Water for coffee: the variable everyone ignores
Coffee is 98% water. The mineral content of what you pour through your beans matters more than almost anything else. A guide to fixing it at home.
A cup of brewed coffee is around 98 percent water. The grind, the bean, the recipe and the technique all matter — but the largest single ingredient in your cup is the thing you have probably never thought about. Most home brewers use tap water or whatever is in the kettle. In most cities, that water is the reason a careful pour-over still tastes flat.
What you are looking for
Coffee water has two properties that matter: total mineral content (TDS) and the balance of calcium-and-magnesium to bicarbonate. The Specialty Coffee Association's recommendation is around 150 milligrams per litre of TDS, with a bicarbonate level of 40 milligrams per litre. You do not need to memorise these numbers. The takeaway is that pure distilled water makes flat, lifeless coffee — minerals are what bind flavour compounds in extraction — and overly hard, chalky tap water makes dull, scaled coffee with a heavy bicarbonate edge.
What is wrong with your tap water
It depends entirely on where you live. London, much of southern England, Madrid and a lot of the Mediterranean coast have hard water with a high bicarbonate level — coffee made with it tastes dull and slightly chalky, and your machine scales quickly. Berlin, parts of Scandinavia and Manchester have softer water that brews better but still varies. Many North American cities have heavily chlorinated water that puts an unmistakable swimming-pool note into the cup.
The cheapest first step is a basic carbon filter — a Brita pitcher, an under-sink filter, anything that strips chlorine. That alone often improves the cup noticeably.
Going further
If you live somewhere hard and you want to take the next step, the easiest path is to buy bottled water with the right mineral profile. Volvic is a classic café choice — low mineral content, balanced.

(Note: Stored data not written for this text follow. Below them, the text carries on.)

Simulation summary

r²SCAN gives La₂V₃N (space group #129) (no spin) a cell volume per atom of 21.3 Å³ per atom.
First-principles data

When VIr3 on AlN(000-1) is calculated with r²SCAN with HSE06 band edges (remark: this method failed its lab check), the electron barrier is 2.07 eV and the hole barrier is 3.53 eV. When Os(0001)/Li-ended LiAlO2(101) (γ-LiAlO2 type) is calculated with r²SCAN+rVV10 with HSE06 band edges, the electron barrier is 3.09 eV.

Computed values

Compound & Symmetry & System & Theory & Result \\
\hline
L12 Cu3Au & Pm-3m & (111) surface, 4.4 Å film & PBE & average nearest-neighbor distance ⟨d$_{NN}$⟩ 2.617 Å; vertical distance between the film's topmost and bottommost nuclei 2.437 Å; minimum distance between any two atoms 2.592 Å \\
monoclinic Mo$_4$S$_3$Se$_2$Te$_3$ & Cm & I dopant on a Te site ($\mathrm{I_{Te}}$) (site 1 of 3), I doping level: 16.7% & PBE+D3(BJ) & calculated maximum bandgap in the neighbourhood of the Fermi energy 0.462 eV; calculated energy of the lowest unoccupied state relative to the highest occupied state 0.000 eV \\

Crystal & Space group & Case & Method & Remark & Result \\
\hline
ZrWGe$_2$Si$_2$(010) surface & Amm2 & 9.5-Å-thick slab & r2SCAN+D3(BJ) & doubtful & D(E) averaged from about 0.2 eV below to about 0.2 eV above E$_F$ 0.532 states/eV per atom \\
AgCoAl(110) surface & I4mm & 12.2-Å-thick slab & PBEsol & - & theoretical band gap 0.00 eV \\
CdCl$_2$ & R$\bar{3}$m & 2D form, number of layers: 3 & PBE+D3(BJ) & - & ⟨d$_{NN}$⟩ 2.656 angstrom; z$_{max}$ − z$_{min}$ of the atomic positions 14.69 angstrom; mean spacing of neighbouring layers 5.888 angstrom \\
K$_2$PbSiTe$_4$(010) surface & C2/m & 4.2-Å-thick slab & PBE & - & γ$_{surf}$ -0.03 J/m^2 \\
Zn2AsBr & R3m & (11-20) surface, 4.1 Å film & LDA & - & conduction band minimum below the vacuum level 3.62 eV \\
MnAlO3 & P-1 & neutral Al vacancy, 30-atom cell & HSE06 & doubtful & theoretical largest gap near E$_F$ 2.035 eV \\
Fe$_2$CoPd(001) surface & Cmcm & 4.0-Å-thick slab & optB88-vdW & - & D(E) averaged from about 0.2 eV below to about 0.2 eV above E$_F$ 0.966 states/eV per atom; spin polarization P close to the Fermi level -68.49 %; largest atomic spin magnetic moment 3.014 Bohr magnetons \\
CuPt-ordered In$_{0.5}$Al$_{0.5}$P & R3m & silicon on the indium site, 1/7 substitution & SevenNet-0 (machine-learned potential) & - & substitution energy -0.17 eV \\
L12 MgAg3 & Pm-3m & (111) surface, 4.7 Å film & PBEsol & - & γ$_{surf}$ 0.94 J/m^2 \\
Cu$_2$ZnO$_4$ & Fddd & - & PBE & - & theoretical largest gap near E$_F$ 0.391 eV; theoretical E$_{LUMO}$ − E$_{HOMO}$ 0.391 eV \\
MnS & R$\bar{3}$m & neutral sulfur monovacancy, supercell of 28 atoms & r2SCAN+rVV10 & - & total magnetization of the cell 0.000 Bohr magnetons; largest atomic spin magnetic moment 4.318 Bohr magnetons \\
RhCo$_4$(110) surface & I4/m & 11.9-Å-thick slab & r2SCAN & doubtful: it includes the strain energy of another functional's geometry & γ$_{surf}$ 2.56 J/m^2 \\
Al$_2$NP(10$\bar{1}$0) surface & R$\bar{3}$m & 5.5-Å-thick slab & PBE & - & ⟨d$_{NN}$⟩ 1.963 angstrom; vertical distance between the film's topmost and bottommost nuclei 5.927 angstrom; shortest nearest-neighbor distance 1.791 angstrom \\
A15 Nb$_3$Ga & Pm$\bar{3}$n & aluminum on the gallium site, Al doping level: 25% & revTPSS & - & D(E) averaged from about 0.4 eV below to about 0.4 eV above E$_F$ 1.253 states/eV per atom \\
Ga4Al2As5N & Pm & Hg substituting for Ga (site 2 of 4), 1 in 8 & PBE & doubtful: it includes the strain energy of another functional's geometry & substitution energy 1.68 eV \\
Hf$_3$Ge$_3$N$_8$ & R3 & - & PBE & - & a-axis length 10.12 angstrom; c lattice constant 6.446 angstrom \\
Cd$_5$ZnSe$_3$Te$_3$ & Cm & neutral selenium monovacancy (site 2 of 3), 36 atoms per supercell, pure elements as reference & PBEsol & - & defect formation enthalpy ΔH$_f$ 2.56 eV \\
ordered Hf$_{0.5}$Zr$_{0.5}$O$_2$(110) surface & I4$_1$/a & 7.1-Å-thick slab & HSE06@PBE & - & conduction band minimum below the vacuum level 1.43 eV \\
CuGaAl & F$\bar{4}$3m & neutral gallium monovacancy, 24 atoms per supercell, pure elements as reference & r2SCAN & - & defect formation enthalpy ΔH$_f$ 1.89 eV \\
ordered Mg$_{0.2}$Zn$_{0.8}$S(11$\bar{2}$0) surface & R3m & 3.9-Å-thick slab & PET-OMat-S (machine-learned potential) & - & γ$_{surf}$ 0.33 J/m^2 \\
Pb$_2$CGe(11$\bar{2}$0) surface & R3m & 4.9-Å-thick slab & LDA & - & workfunction 4.22 eV \\
scheelite CaWO$_4$(001) surface & - & 5.8-Å-thick slab & HSE06@PBE & - & theoretical minimum direct energy gap 6.094 eV \\
NaLiMg2V2O8 & Amm2 & - & PBE0 & doubtful: it includes the strain energy of another functional's geometry & ΔE$_{mix}$ vs. Cmcm LiMgVO$_4$ and Cmcm NaMgVO$_4$ 16.75 meV/atom \\
ScV4N5 & P4/mmm & (101) surface, 8.5 Å film & PBEsol & doubtful: it includes the strain energy of another functional's geometry & γ$_{surf}$ -0.44 J/m^2 \\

Some specialty drinkers go further and mix their own "third wave water" from sachets of magnesium and bicarbonate added to distilled or RO water; that is fiddly but produces results that are reliably excellent and identical every time.

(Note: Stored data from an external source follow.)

- Lu1 O6 Sc3 (R3, rhombohedral): MACE-MPA-0 (machine-learned potential) bulk modulus B 164 GPa
- AgInBi (Imm2), -2% uniaxial strain along [010]: PBE+D3(BJ) (remark: doubtful) strain energy 1.173 meV atom⁻¹
- Cu1 In4 (I4/mmm, tetragonal): PBE electronic DOS in a window of about ±0.2 eV centered on the Fermi energy 0.405 states/eV per atom, Hill-averaged shear modulus GH 3.05 GPa, isotropic Young's modulus in the Voigt–Reuss–Hill (VRH) scheme 8.93 GPa, C11 55.68 GPa, C12 29.78 GPa, C13 38.15 GPa
- S2 Se2 Ti1 W1 (P3m1, trigonal): PW91 electronic DOS in a window of about ±0.2 eV centered on the Fermi energy 0.321 states/eV per atom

- BaPbHgO2I2 [Cm, #8]: HSE computed E_g^dir 3.45 eV, computed band gap including spin-orbit coupling 2.80 eV, computed E_g^dir (with SOC) 3.12 eV
- Cs2CdCr4O14·2H2O [P-1, #2]: HSE computed E_g^dir 4.20 eV, computed band gap including spin-orbit coupling 4.18 eV
- Cs2AgF8 [C2/m]: HSE computed E_g^dir 1.64 eV
- CsCrSnS4 [Pm, #6]: r2SCAN+rVV10 computed E_g^dir 1.75 eV, computed band gap including spin-orbit coupling 1.44 eV
- Rh(SO4)F [P-1, #2]: HSE computed E_g^dir 3.30 eV, computed band gap including spin-orbit coupling 3.22 eV
- Fr3Ca2I2Br5 [I4/mmm, #139]: r2SCAN+rVV10 computed E_g^dir 4.65 eV, computed band gap including spin-orbit coupling 4.33 eV, computed E_g^dir (with SOC) 4.33 eV
- Li4Ni2OF7 [Cm, #8]: HSE computed E_g^dir 2.99 eV
- C3H12Li2N6O7S [C2/c, #15]: HSE computed E_g^dir 7.10 eV, computed band gap including spin-orbit coupling 7.10 eV
- CsCu(BF4)2 [R-3, #148]: r²SCAN computed E_g^dir 2.16 eV
- Fr3MoCl6 [P-31c, #163]: r2SCAN+U+rVV10 computed E_g^dir 3.93 eV, computed band gap including spin-orbit coupling 3.87 eV
- ZnTiSiO5 [Cc, #9]: HSE computed E_g^dir 4.83 eV, computed band gap including spin-orbit coupling 4.80 eV
- C8H10K2N2Zn [C2/c, #15]: HSE computed E_g^dir 6.09 eV, computed band gap including spin-orbit coupling 6.09 eV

Avoid sparkling water (obviously), avoid very high-mineral mineral waters (San Pellegrino, anything labelled as "mineral-rich"), and avoid pure distilled — it brews flat and is not safe for most espresso machines because it is corrosive.
Is it worth the trouble?
If you are spending £20 a bag on single-origin beans, drinking them with tap water is like watching a 4K film on a phone speaker. The information is there; you just are not hearing it. Try the same bean brewed once with your tap water and once with a bottle of low-mineral spring water. The difference is not subtle. After that experiment, you can decide for yourself whether the upgrade is worth the small ongoing hassle. Most people who run the test do not go back.